Here in California (San Joaquin County) our hay is around $14.00 a bale for rectangular bales (about 140 lbs give or take) of alfalfa and up to $16.00 for grass hay. Hay quality is horrible this year- the feed stores swear that the hay is from the same grower all year long, but the quality goes from great to not feedable from week to week. I never know what I'm going to get and it always seems to be full of dirt clods. Last month I lost 2 horses from colic and I think the hay was the problem.
I very rarely see the round bales here and only occasionally see the huge bales going by on trucks.

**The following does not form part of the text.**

Relaxed surfaces of SnZn6O8 (Fm-3m)

Miller indices refer to the conventional cell with roughly a = 8.6 Å. A slab's termination, or an adsorbate's site, needn't be the most stable one. Unless it was free, the lattice is the bulk crystal's, which may come from another functional.

A (100) slab (24 O, 3 Sn and 18 Zn atoms), relaxed in r2SCAN with the first 15 atoms held:
45
Lattice="6.0894 0 0 0 6.0894 0 0 0 25.1493" pbc="T T F"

I wish I could afford to irrigate and just let them graze all year.

Elizabeth
 
Here in the eastern part of central Virginia it is $13 a bale, at least, for a small square bale. Prices get a bit better a little farther out, but you need to buy in such quantity, it is prohibitive. I'm scared I will not find anything decent because I have to wait so long. The part of the barn that will house the hay is next to finish after the chicken coop. I lost quite a bit of hay getting round bales and not storing it under something.
Rachel
 
at sales, it's around $180/ton. Square bales are projected to be over $10 by january. Part of the problem is the labor involved w/square bales plus the lack of quality hay. There is more alfalfa hay up here for dairy than grass hay for horses.
 
The drought is playing a big part in the present shortage. I think it is only part of the story though. I think we are losing alot of hay fields to corn production. Ethanol is making switching fields from hay to corn very attractive.